- The ‘Beowulf’ Manuscript: Complete Texts and ‘The Fight at Finnsburg’
There are many translations of Beowulf currently available, but translations of the other texts within this manuscript are uncommon. Professor Fulk’s [End Page 262] book stands out because it contains the Nowell Codex in its entirety, with the original Old English text alongside a modern English translation. The extant works of the manuscript are all included, with readers now easily able to access the texts of The Passion of Saint Christopher, The Wonders of the East, The Letter of Alexander the Great to Aristotle, Judith, and the remnants of The Fight at Finnsburg. Naturally, as the largest and most famous section of the manuscript, Beowulf remains a focus of the book, but Fulk has also covered the religious poem Judith particularly well.
Fulk’s Introduction provides an excellent summary of the texts and describes the life of the manuscript. The reasoning behind the use of such a diverse collection of texts to form a single volume is a current topic of debate.

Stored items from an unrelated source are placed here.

Calculated properties

TeO2(100) [P4_12_12]/MgS(100) [Fm-3m] heterojunction by r2SCAN+rVV10 with HSE06 band edges => valence band offset ΔEv (positive if lower in MgS) -1.07 eV, conduction band offset ΔEc (positive if lower in MgS) -0.780 eV
RbGeI3(110) [Pm-3m]/Ge(100) [Fd-3m] heterojunction, coincidence cell 4 by r2SCAN+rVV10 with HSE06 band edges => valence band offset ΔEv (positive if lower in Ge) -0.315 eV, conduction band offset ΔEc (positive if lower in Ge) -0.628 eV
AgInS2(110) [I-42d]/InI(111) [Cmcm] heterojunction by r2SCAN+rVV10 with HSE06 band edges => valence band offset ΔEv (positive if lower in InI) -0.817 eV, conduction band offset ΔEc (positive if lower in InI) -0.780 eV
PdF4(100) [Fdd2]/SiO2(101) [P4_12_12] heterojunction by r2SCAN+rVV10 with HSE06 band edges => valence band offset ΔEv (positive if lower in SiO2) -0.476 eV, conduction band offset ΔEc (positive if lower in SiO2) -5.08 eV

Crystal; Symmetry; Theory; Result
RbAgGeF6; P312; DFT (r2SCAN); "Ge 4p PDOS per atom integrated over occupied states 0.7; mean energy of the filled germanium 4p states measured from the valence band edge -5.81 eV; F 2p PDOS per atom integrated over occupied states 5.6; mean energy of the filled fluorine 2p states measured from the valence band edge -3.84 eV"
FeNiIrZn; I-4m2; DFT (r2SCAN); "L* (CIELAB colour) 81; colour parameter a* -1; colour coordinate b* -2; C* 2"
RaTi(BO3)2; R-3m; DFT (r2SCAN); "nearest-neighbour bond length d(B–O) 1.37 Å; nearest-neighbour bond length d(Ti–O) 1.95 Å; nearest-neighbour bond length d(Ra–O) 3.01 Å"
NiS2Ti6; P-62m, No. 189; DFT (r2SCAN); "modulus of rigidity (G) 90.0 GPa; Young's modulus 226 GPa; transverse contraction ratio 0.26; ρ 5.23 g/cm^3; incompressibility K 156 GPa; universal anisotropy index A^U 0.01"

Computed values

crystal & symmetry & system & experiment & functional & remark & result \\
\hline
Na3PS4 & P-421c & at 1.5 GPa & Na3PS4 (P-421c) at ambient pressure: volume = 21.44 Å³/atom (300 K, diffraction) & PET-OMat-S (machine-learned potential) & - & average volume per atom 20.7 Å3/atom \\
Zr$_2$MoN$_3$ (zirconium molybdenum nitride) & Immm, no. 71 & - & - & SevenNet-l3i5 (machine-learned potential) & - & lowest zone-center optical phonon frequency (negative if imaginary) -126.7 1/cm \\
MnCdSn$_2$O$_6$ (manganese cadmium tin oxide) & R3, no. 146 & - & - & MACE-MPA-0 (machine-learned potential) & without LO-TO splitting & highest phonon wavenumber at q = 0 (without LO–TO splitting) 578 1/cm \\
SnWTe$_4$ (tin tungsten telluride) & P3m1, no. 156 & - & - & rev-vdW-DF2 & - & DOS near E$_F$ (about ±0.2 eV) 0.587 states/eV per atom \\
wurtzite boron nitride & - & -0.8% biaxial strain in the (11-20) plane & unstrained BN (F-43m): volume = 5.91 Å³/atom (diffraction) & GFN1-xTB (tight binding) & - & average volume per atom 5.8 Å3/atom \\
Co-Cu-Sn-Bi compound CoCuSnBi & P3m1, no. 156 & on the lattice of AuCuSnBi & - & rSCAN & doubtful & Fermi-surface average of v$_F$ 5.039 10⁵ m/s \\
SnSi$_5$ (tin silicide) & Imm2, no. 44 & -3% biaxial strain in the (001) plane, other dimensions held & - & GFN1-xTB (tight binding) & - & ΔE vs. the undeformed cell 26.68 meV per atom; average in-plane normal stress (+ tensile, − compressive) -6.538 GPa \\
Li$_5$PO & F$\bar{4}$3m, no. 216 & - & - & PBE & - & harmonic mean of the directional hole effective masses 0.307 m0 \\
MgVPCl & P4/mmm, no. 123 & -2.25% biaxial strain in the (001) plane & - & PBE & - & cell length a 3.641 Å; c 5.144 Å; ρ 3.449 g/cm3; avg. NN distance r$_{NN}$ 2.572 Å; smallest first-neighbour distance of chlorine 2.572 Å; maximum distance from Cl to its first-shell neighbors 2.575 Å \\
Ca2HfSnO6 & Amm2 & - & - & PBE & - & electron effective mass m* 0.37 m0 \\
CoPd & P-6m2 & - & CoPd (phase not stated): ordered moment = 2 μB (for Co, neutron diffraction) & PBE & - & DOS near E$_F$ (about ±0.2 eV) 1.070 states/eV per atom; Fermi-surface average of v$_F$ 3.226 10⁵ m/s; spin polarization around the Fermi energy -74.85 %; highest spin magnetic moment among all atomic sites 1.921 μ_B \\
LiIr$_6$P$_4$ (lithium iridium phosphide) & P$\bar{6}$m2, no. 187 & - & - & WC & - & DOS near E$_F$ (about ±0.4 eV) 0.406 states/eV per atom \\
Cd$_3$SeTe$_2$ & P3m1, no. 156 & - & - & PBEsol & - & average volume per atom 32.2 Å3/atom \\
InGaS$_2$ (indium gallium sulfide) & P6$_3$mc, no. 186 & - & - & PET-OMAD-S+D3(BJ) (machine-learned potential) & - & isotropic shear modulus μ (Hill approximation) 21.50 GPa; Young's modulus (Voigt–Reuss–Hill average) 54.97 GPa; single-crystal elastic constant C11 95.38 GPa; single-crystal elastic constant C12 34.76 GPa; single-crystal elastic constant C13 18.05 GPa; single-crystal elastic constant C33 57.01 GPa \\
K$_2$TaNbO$_6$ (potassium tantalum niobium oxide) & P4/mmm, no. 123 & +3% shear strain between [110] and [001] & - & PBE & doubtful & harmonic mean of the directional hole effective masses 1.455 m0 \\
VSSe & - & atomically thin sheet & - & PBEsol & - & avg. NN distance r$_{NN}$ 2.381 Å; separation of the outermost nuclei along the surface normal 3.070 Å; cell length a 3.205 Å; mean V-site bond distance (CN = 6) 2.406 Å \\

While Fulk acknowledges the recent suggestion that the connection between the different texts may be their references to monsters, he does not delve into much detail. However, considering the main purpose of the book is to provide the texts rather than a discussion, this is not an issue. For those readers wanting to investigate the texts further, Fulk has provided a sound bibliography with relevant and recent research articles.

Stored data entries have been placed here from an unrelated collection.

DFT results

| crystal | space group | expt. | theory | computed band gap Eg [eV] |
|---|---|---|---|---|
| ZnAl2SiN4 | Pmn21 | - | DFT (r2SCAN) | 4.31 |
| chalcopyrite copper aluminum selenide | - | band gap = 2.7 eV | r2SCAN+rVV10 | 1.52 |
| NiRaO3 | No. 194 | - | hybrid DFT (HSE06) | 0.80 |
| ScSbSe | No. 129 | - | DFT (r2SCAN) | 0.00 |
| Li2Ba3ZrP4O16 | No. 2 | - | hybrid DFT (HSE06) | 5.47 |
| VMg2N2F | No. 194 | - | hybrid DFT (HSE06) | 1.33 |
| Ga2ZnSiSb4 | No. 121 | - | HSE06+D3 | 1.08 |
| LiCu3S8 | R-3 | - | DFT (r2SCAN) | 0.00 |
| LiSi3As3 | No. 62 | - | r2SCAN+rVV10 | 1.65 |
| ordered Sn0.2Si0.8 | No. 63 | - | hybrid DFT (HSE06) | 0.86 |
| CrB-type ScSi | Cmcm | band gap = 0 eV (metallic, no gap) | DFT (r2SCAN) | 0.00 |
| CuBO2 | No. 119 | - | DD-RSH-CAM with spin-orbit coupling | 4.05 |
| cuprite red copper oxide | - | band gap = 2.0 eV (cuprite) | hybrid DFT (HSE06) | 2.03 |
| MoB4 | Immm | - | DFT (r2SCAN) | 0.00 |
| Be2ZnTe3 | No. 44 | - | hybrid DFT (HSE06) | 2.64 |
| Ca3N2 | R-3c | Ca3N2 (α, anti-bixbyite, Ia-3): band gap = 1.55 eV | DFT (r2SCAN) | 1.22 |
| SnRuMn | No. 11 | - | DFT (r2SCAN) | 0.00 |
| VCuLi2Se2S2 | No. 35 | - | hybrid DFT (HSE06) | 2.00 |
| In3AsTe3 | No. 25 | - | hybrid DFT (HSE06) | 0.45 |
| InBiSi2Te6 | No. 146 | - | hybrid DFT (HSE06) | 1.30 |
| Ba2CsGeO4F | No. 140 | - | DD-RSH-CAM with spin-orbit coupling | 7.66 |
| monoclinic wolframite scandium orthoniobate | - | band gap = 4.8 eV (monoclinic wolframite-type, powder, UV-vis diffuse reflectance) | DFT (r2SCAN) | 4.00 |
| ScGaAlN3 | Cc | - | an optimally tuned hybrid with spin-orbit coupling | 4.87 |
| Ga6ZnSiAs8 | No. 216 | - | hybrid DFT (HSE06) | 0.66 |
| WTiLiO4 | No. 91 | - | r2SCAN+U | 1.75 |
| TlYCdTe3 | Cmcm | - | hybrid DFT (HSE06) | 1.96 |
| PbCs2Ge | No. 112 | - | r2SCANh | 1.55 |
| Mo2K3O7Br | No. 194 | - | hybrid DFT (HSE06) | 4.77 |
| La2ThGeNb2O12 | No. 15 | - | hybrid DFT (HSE06) | 5.32 |
| Pb4SrSe5 | No. 139 | - | hybrid DFT (HSE06) | 1.16 |
| AgCd | Pm-3m | band gap = 0 eV (metallic, no gap) | r2SCAN+rVV10 | 0.00 |
| GaGeSi3As | No. 19 | - | r2SCANh | 1.78 |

Simulation summary

ZnCd3Te4 in No. 38 by GGA-PBEsol -> lowest optical-branch frequency at the BZ center (negative for an imaginary mode) 27.72 cm^-1, orientation-averaged phonon thermal conductivity at room temperature 4.509 W/m·K, mean κ_lat of the monoisotopic crystal at room temperature 4.586 W/m·K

When Hf$_2$ZrAlN in #36 is calculated with r²SCAN, the crystallographic density D$_x$ is 9.601 g/cm³, the average nearest-neighbor distance is 2.367 Å, the unit-cell parameter a is 3.332 Å, the lattice constant b is 11.45 Å, the lattice constant c is 8.871 Å and the average distance from Hf to its 2 nearest neighbors is 2.247 Å.
When BaNi$_3$(11$\bar{2}$0) in #194 (10.2 Å film) is calculated with HSE06, the work function Φ is 2.70 eV.
We ran PBEsol on a neutral V$_\text{O}$ center in Sr$_3$MgO in #221 (40-atom cell, from the pure elements) (remark: doubtful) and found that its E$_f$ is 5.85 eV.
We ran HSE06 on alpha-ThCl$_4$(100) (9.7 Å film) and found that its calculated direct band gap is 5.667 eV.
When Pt2Fe2NiSi2 in Cm is calculated with PBEsol+DMFT, the calculated band-gap energy is 0.00 eV.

In addition, it was also useful to see that Fulk has included an index, something that has been lacking in some other recent translations of Beowulf. He has also included a listing of textual variants, which is useful for readers using the Old English texts who want to compare differences between this and other translations. The textual variants also alert the reader to those parts of the text that are too fragmented or faded to translate with any certainty, and where the reader has to rely on Fulk to determine the missing words and letters.
In the past, translations of Beowulf have generally catered solely for either a general or a scholarly readership. In this volume, Fulk caters for both. Anyone with an interest in Anglo-Saxon language, religion, history, or literature will find this volume both interesting and useful.